A further catalog of horrors courtesy of Mao Zedong.
In this prequel to his Samuel Johnson Prize–winning Mao’s Great Famine (2010), Dikötter (Humanities/Univ. of Hong Kong) mines the Communists’ grisly early slog to power through the lives of everyday people. The victory of the Communists over Chiang Kai-shek’s Nationalists proclaimed on October 1, 1949, was supposed to bring liberation for everyone. A new orthodoxy had to be instilled in the masses, gleaned from Soviet training and Nationalist holdover ideas—e.g., a more rigorous registration of households and individuals according to class labels that would stick with them forever: good (revolutionaries, peasants) or bad (landlords, capitalists).

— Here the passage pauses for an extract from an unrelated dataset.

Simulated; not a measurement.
{"material": "amorphous SiO₂/largely crystalline HfO₂ with an oxide layer of Hg, at 3.6×10¹⁴ cations/cm²", "family": "thinner and thicker dipole layers between amorphous silica and largely crystalline hafnia", "design": {"dopant": "Hg", "codopant": null, "share": 50, "cations": 4}, "added_cations_1e14_per_cm2": {"Hg": 3.63}, "method": "Learned potentials made this structure. NEP89 quenched the two films, and PET-MAD relaxed them, and then, with every mass set to 25 u, melted the middle of the stack at 5000 K, held it at 3200 K for 4.5 ps, cooled it to 1400 K in 9 ps and then to 100 K, and relaxed it. r²SCAN at 500 eV (PAW, Γ point, dipole correction) then relaxed it for up to 12 steps, towards 0.12 eV/Å. Atoms tagged 0 stayed where the potentials put them, and those tagged 2 moved as one body. The undoped stacks' and crystalline oxides' values were calculated beforehand in the DFT code, with the same PAW files. A threshold shift is the vacuum step of a blank, which is the same stack with a layer of HfO₂, less this stack's. The blank's layer has as many cations as this one. What HSE06 adds to the blank is taken from a blank with eight. No cell was tested for whether bonds still join the silica to the hafnia.", "check_against_measurements": "At this dose the method failed its check. With La, Al and Y, mean shifts from the blank were 0.165 V off, where predicting no shift gives 0.166, though the three came out in the measured order. From the stack with no layer, which wasn't the check's zero, they were 0.05 V off. The measured values were interpolated or scaled from other doses, and the other elements and quantities are unchecked at this one. No measured shift was compared for Hg.", "limits": "There is no silicon channel, gate metal or fixed charge, and the layer was put at the interface by hand. The potentials have no explicit long-range electrostatics. PET-MAD's energies favour large dipoles more than r²SCAN's do, so it probably exaggerates differences between layers. The slab's free faces can set its gap. The melt's height is fixed by an assumed volume for each oxide, which the added thickness mostly repeats.", "note": "This is one small glass. Its step scatters from glass to glass by 0.6 to 1.2 V, depending on the layer, so only the mean of many is a prediction. A state's shares are as the DFT code divides it among the atoms, and another division would give other shares.", "zero_of_the_shifts": "The blank only adds HfO₂ to HfO₂, which should shift nothing, yet its vacuum step lies 0.21 ± 0.05 V from that of the stack with no layer, for an unknown cause. So the zero of these shifts is unsure by about that much, and those from the blank were mostly more negative than the measured ones.", "threshold_shift_of_all_cells_V": {"mean": -0.625, "standard_error": 0.087, "cells": 96, "mean_from_the_stack_with_no_layer": -0.365}, "left_out_of_the_mean_because": "the gap was under 0.2 eV", "r2SCAN": {"vacuum_step_hafnia_less_silica_eV": -0.775, "slab_gap_eV": 0.026, "highest_filled_state_shares": {"O": 0.95, "Si": 0.0, "Hf": 0.04, "Hg": 0.0}, "lowest_empty_state_shares": {"O": 0.93, "Si": 0.0, "Hf": 0.03, "Hg": 0.04}, "threshold_shift_V": -0.211, "largest_force_left_eV_per_angstrom": 1.306, "dopants": {"Hg": {"effective_coordination_number": 2.82, "oxygen_bond_angstrom": 2.223, "share_of_its_oxygens_on_Si": 0.42, "share_of_its_oxygens_on_Hf": 0.75}}, "Si_O_Si_bridges": 40, "oxygens_on_one_Si": 16, "O_O_bonds": 0}, "structure_from_the_learned_potentials": {"cell_angstrom": [10.5, 10.5, 28.0], "elements": "O O Si O O O O O O Si Si O Si Si Si O O O Si O O O Si O O O Si Si O O Si O O O Si O Si O O Si O O O O O Si O Si O Si Si O O Si Si Si O O O O O Si O O O O Si Si O O O O Hf Hf O Hf O O Hf O Hf O O Hf Hf O Hf O Hf O O O O O O Hf O O O O O Hf O Hf O O Hf Hf O O Hf O O O O O O O O O Hf O O O O Hf O O Hf Hf Hf O O Hf O Hf Hf O O O O O Hf O O Hg Hg O Hg O Hg O", "tags": "10000100011111010100010000011110100100011101110110011100100100010010101011121212111122212122221111112211112121212221212212112212111122222222112211111111", "positions_angstrom": [[5.247, 4.35, 10.216], [2.27, 1.735, 8.435], [4.449, 5.534, 6.237], [8.019, 7.15, 5.244], [8.524, 3.012, 6.469], [10.319, 5.291, 10.47], [5.318, 6.712, 5.496], [0.569, 9.319, 8.685], [6.514, 10.289, 7.735], [3.116, 0.816, 9.545], [2.823, 6.646, 12.226], [5.778, 8.816, 9.776], [10.131, 3.612, 15.614], [2.561, 8.708, 14.391], [6.81, 8.898, 8.552], [9.802, 2.015, 15.348], [5.598, 1.404, 5.872], [8.346, 8.983, 9.155], [6.651, 0.181, 6.137], [6.735, 7.722, 7.442], [9.37, 0.597, 7.888], [3.698, 9.877, 14.377], [8.494, 4.187, 7.582], [1.124, 5.967, 8.36], [9.398, 8.479, 6.935], [2.342, 7.92, 7.213], [1.857, 1.486, 6.847], [9.624, 3.839, 10.207], [4.643, 0.783, 10.131], [9.272, 10.284, 13.987], [5.219, 9.626, 13.841], [7.057, 4.287, 8.282], [1.731, 2.796, 12.749], [2.818, 5.676, 6.143], [5.484, 4.293, 8.627], [2.242, 1.271, 10.817], [4.62, 2.615, 6.37], [8.17, 0.663, 5.7], [8.886, 5.684, 7.165], [3.049, 7.17, 17.002], [2.324, 5.563, 13.291], [6.596, 5.141, 12.394], [1.88, 10.378, 6.615], [4.35, 6.31, 11.766], [10.441, 2.602, 10.844], [1.346, 5.484, 9.924], [4.791, 5.529, 7.832], [1.537, 2.685, 11.182], [7.07, 0.215, 10.986], [1.972, 9.331, 7.848], [1.638, 6.504, 6.893], [8.159, 4.053, 10.769], [1.5, 0.626, 16.558], [5.107, 4.876, 11.792], [9.27, 1.555, 6.565], [6.573, 7.714, 5.822], [2.014, 6.651, 10.787], [0.367, 1.914, 6.288], [4.869, 4.063, 5.637], [5.07, 9.516, 12.201], [4.868, 2.918, 7.971], [9.285, 6.987, 6.283], [3.149, 9.836, 8.84], [4.431, 3.81, 12.773], [9.59, 3.572, 8.61], [6.321, 9.27, 5.35], [5.595, 10.106, 10.806], [9.541, 9.507, 8.191], [2.606, 8.096, 12.875], [3.066, 2.214, 6.05], [2.035, 4.016, 10.266], [0.346, 6.641, 5.892], [5.455, 2.586, 16.665], [7.892, 1.167, 14.57], [9.81, 0.634, 19.117], [3.021, 0.747, 21.218], [6.562, 3.937, 17.825], [8.271, 9.839, 20.74], [4.86, 9.894, 18.499], [6.52, 7.434, 22.753], [10.369, 10.386, 15.813], [6.132, 0.382, 14.221], [9.933, 5.837, 19.13], [7.317, 4.244, 14.135], [10.02, 5.995, 21.23], [3.017, 4.621, 22.703], [8.274, 3.33, 22.326], [5.934, 8.297, 14.46], [4.772, 8.582, 22.324], [1.21, 3.837, 15.377], [1.272, 7.111, 20.937], [4.769, 1.866, 20.933], [4.771, 7.113, 20.935], [3.019, 9.871, 22.686], [6.553, 6.026, 19.183], [8.372, 10.12, 18.375], [4.713, 0.794, 17.078], [8.264, 0.318, 16.52], [9.192, 4.53, 14.606], [4.47, 6.311, 17.145], [10.019, 7.433, 22.752], [3.021, 5.994, 21.23], [3.078, 0.571, 19.084], [1.13, 4.951, 18.495], [3.232, 8.467, 18.002], [6.562, 0.415, 19.089], [6.52, 5.997, 21.227], [2.748, 3.79, 14.074], [10.025, 2.181, 22.746], [7.755, 2.52, 13.144], [8.271, 8.585, 22.324], [7.879, 6.578, 16.815], [8.276, 4.589, 20.747], [1.275, 1.865, 20.928], [1.266, 9.837, 20.739], [7.047, 2.778, 15.523], [6.523, 9.877, 22.696], [2.992, 5.63, 19.196], [4.776, 9.838, 20.74], [10.026, 4.623, 22.704], [2.702, 1.808, 17.527], [3.021, 2.177, 22.753], [3.8, 2.863, 15.601], [9.929, 9.088, 17.348], [4.766, 4.587, 20.747], [4.77, 3.33, 22.328], [1.443, 3.066, 18.256], [6.521, 4.624, 22.698], [4.886, 4.97, 18.698], [6.122, 7.151, 16.093], [8.198, 5.209, 18.134], [9.744, 4.195, 17.125], [8.269, 7.114, 20.935], [10.023, 0.746, 21.22], [6.521, 2.184, 22.749], [1.271, 8.581, 22.324], [6.521, 0.748, 21.221], [3.023, 7.431, 22.756], [10.02, 9.875, 22.695], [8.272, 1.865, 20.933], [6.059, 5.369, 15.16], [1.068, 9.131, 14.759], [1.274, 3.33, 22.326], [1.271, 4.586, 20.744], [6.066, 8.663, 17.543], [1.187, 9.253, 18.581], [9.036, 8.604, 12.865], [4.168, 3.22, 18.146], [7.378, 2.171, 10.928], [3.185, 7.626, 15.446], [8.245, 6.46, 11.785], [1.685, 6.349, 17.153]]}, "structure_after_r2SCAN": {"cell_angstrom": [10.5, 10.5, 28.0], "elements": "O O Si O O O O O O Si Si O Si Si Si O O O Si O O O Si O O O Si Si O O Si O O O Si O Si O O Si O O O O O Si O Si O Si Si O O Si Si Si O O O O O Si O O O O Si Si O O O O Hf Hf O Hf O O Hf O Hf O O Hf Hf O Hf O Hf O O O O O O Hf O O O O O Hf O Hf O O Hf Hf O O Hf O O O O O O O O O Hf O O O O Hf O O Hf Hf Hf O O Hf O Hf Hf O O O O O Hf O O Hg Hg O Hg O Hg O", "tags": "10000100011111010100010000011110100100011101110110011100100100010010101011121212111122212122221111112211112121212221212212112212111122222222112211111111", "positions_angstrom": [[5.191, 4.481, 10.212], [2.27, 1.735, 8.435], [4.449, 5.534, 6.237], [8.019, 7.15, 5.244], [8.524, 3.012, 6.469], [10.214, 5.332, 10.451], [5.318, 6.712, 5.496], [0.569, 9.319, 8.685], [6.514, 10.289, 7.735], [3.109, 0.825, 9.541], [2.655, 6.942, 12.118], [5.793, 8.835, 9.796], [9.848, 4.006, 15.531], [2.177, 9.189, 14.068], [6.81, 8.898, 8.552], [9.381, 2.401, 15.392], [5.598, 1.404, 5.872], [8.342, 8.995, 9.161], [6.651, 0.181, 6.137], [6.735, 7.722, 7.442], [9.37, 0.597, 7.888], [3.319, 10.338, 14.077], [8.494, 4.187, 7.582], [1.124, 5.967, 8.36], [9.398, 8.479, 6.935], [2.342, 7.92, 7.213], [1.857, 1.486, 6.847], [9.567, 3.842, 10.211], [4.65, 0.813, 10.089], [8.662, 10.667, 14.042], [4.864, 10.069, 13.711], [7.057, 4.287, 8.282], [1.867, 2.955, 12.721], [2.818, 5.676, 6.143], [5.484, 4.293, 8.627], [2.251, 1.359, 10.805], [4.62, 2.615, 6.37], [8.17, 0.663, 5.7], [8.886, 5.684, 7.165], [2.623, 7.727, 16.772], [2.233, 5.918, 13.268], [6.569, 5.714, 12.163], [1.88, 10.378, 6.615], [4.158, 6.608, 11.574], [10.442, 2.684, 10.928], [1.256, 5.553, 9.923], [4.791, 5.529, 7.832], [1.554, 2.776, 11.18], [7.026, 0.218, 11.104], [1.972, 9.331, 7.848], [1.638, 6.504, 6.893], [8.088, 4.038, 10.74], [1.206, 1.007, 16.436], [5.076, 5.263, 11.678], [9.27, 1.555, 6.565], [6.573, 7.714, 5.822], [1.783, 6.811, 10.746], [0.367, 1.914, 6.288], [4.869, 4.063, 5.637], [4.898, 9.587, 12.162], [4.868, 2.918, 7.971], [9.285, 6.987, 6.283], [3.149, 9.836, 8.84], [4.561, 4.339, 12.93], [9.59, 3.572, 8.61], [6.321, 9.27, 5.35], [5.548, 10.129, 10.797], [9.541, 9.507, 8.191], [2.325, 8.433, 12.641], [3.066, 2.214, 6.05], [1.99, 4.119, 10.263], [0.346, 6.641, 5.892], [5.466, 2.69, 16.966], [7.366, 1.683, 14.486], [9.273, 1.214, 18.904], [2.527, 1.392, 21.028], [6.33, 4.311, 17.878], [7.777, 10.483, 20.549], [4.308, 10.416, 18.395], [6.026, 8.078, 22.562], [10.082, 10.908, 15.518], [5.707, 0.903, 13.837], [9.52, 6.447, 18.969], [6.913, 4.757, 13.985], [9.526, 6.639, 21.039], [2.523, 5.265, 22.513], [7.78, 3.974, 22.135], [5.524, 8.962, 14.688], [4.278, 9.226, 22.133], [0.943, 4.043, 15.206], [0.778, 7.755, 20.747], [4.275, 2.51, 20.742], [4.277, 7.757, 20.744], [2.525, 10.516, 22.496], [6.045, 6.574, 18.936], [7.678, 10.684, 18.202], [4.153, 1.091, 16.826], [7.271, 1.169, 16.538], [8.836, 4.875, 14.553], [4.081, 6.901, 16.94], [9.525, 8.077, 22.562], [2.527, 6.638, 21.039], [2.623, 1.168, 18.902], [0.714, 5.528, 18.326], [2.82, 9.037, 17.754], [6.005, 1.282, 18.909], [6.026, 6.642, 21.036], [2.662, 4.154, 14.028], [9.531, 2.825, 22.556], [7.491, 2.996, 13.076], [7.777, 9.229, 22.134], [7.636, 7.135, 16.842], [7.782, 5.234, 20.556], [0.781, 2.509, 20.737], [0.772, 10.481, 20.549], [6.383, 3.359, 15.305], [6.029, 10.521, 22.505], [2.583, 6.189, 18.992], [4.282, 10.482, 20.55], [9.532, 5.267, 22.513], [2.389, 2.422, 17.216], [2.527, 2.822, 22.562], [3.687, 3.443, 15.614], [9.305, 9.86, 17.07], [4.272, 5.231, 20.556], [4.276, 3.974, 22.137], [1.186, 3.686, 18.062], [6.027, 5.268, 22.507], [4.417, 5.419, 18.499], [5.858, 7.788, 16.235], [7.814, 5.686, 18.144], [9.46, 4.699, 17.015], [7.775, 7.758, 20.745], [9.529, 1.39, 21.029], [6.027, 2.828, 22.558], [0.777, 9.225, 22.134], [6.027, 1.392, 21.03], [2.529, 8.075, 22.565], [9.526, 10.519, 22.504], [7.778, 2.509, 20.742], [6.055, 6.209, 15.093], [0.693, 9.741, 14.332], [0.78, 3.974, 22.135], [0.777, 5.23, 20.554], [5.958, 9.336, 17.765], [0.693, 10.194, 18.362], [8.72, 9.073, 12.735], [3.945, 3.545, 18.142], [7.356, 2.164, 10.926], [2.643, 8.169, 15.224], [8.544, 6.796, 11.625], [1.287, 6.865, 16.956]]}, "run_times": ["melt and quench of 2 cells with the learned potential PET-MAD, 64 runs (152 atoms): 1,968 to 5,319 s each on 4 vCPUs (AMD EPYC, Intel Xeon).", "r²SCAN relaxation, 122 runs (152 atoms): 125 to 1,780 s each on 16 vCPUs (AMD EPYC, Intel Xeon).", "HSE06 single point, 4 runs (152 atoms): 335 to 426 s each on 16 vCPUs (AMD EPYC)."]}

As the police moved in to purge subversives, people scrambled to declare their allegiances to the new regime, “re-educate” themselves and denounce one another. As he did in his previous work, Dikötter wades deep into the grim reality, starting with the establishment of land reform, which helped whip up class hatred in the countryside so that laborers turned against the village leaders and traditional bonds were broken in favor of party loyalty. Poverty prevailed, the economy shut down, and suspicion was rampant: Mao warned of “secret agents and…bandits” still lurking and struck at the imperialist enemy on the Sino-Korean border in October 1950. The Great Terror ensued, followed by the suppression of foreigners, religious people, and even rats and vermin (due to a hysteria over germ warfare). The implementation of collectivization, based on the Soviet model, would seal the coffin for the masses, introducing famine and starvation. Dikötter marshals his meticulous research to show how Mao continually set up expectations only to mow them viciously down.
Under the “shiny surface” of Mao’s propaganda, the author ably reveals the violence and misery.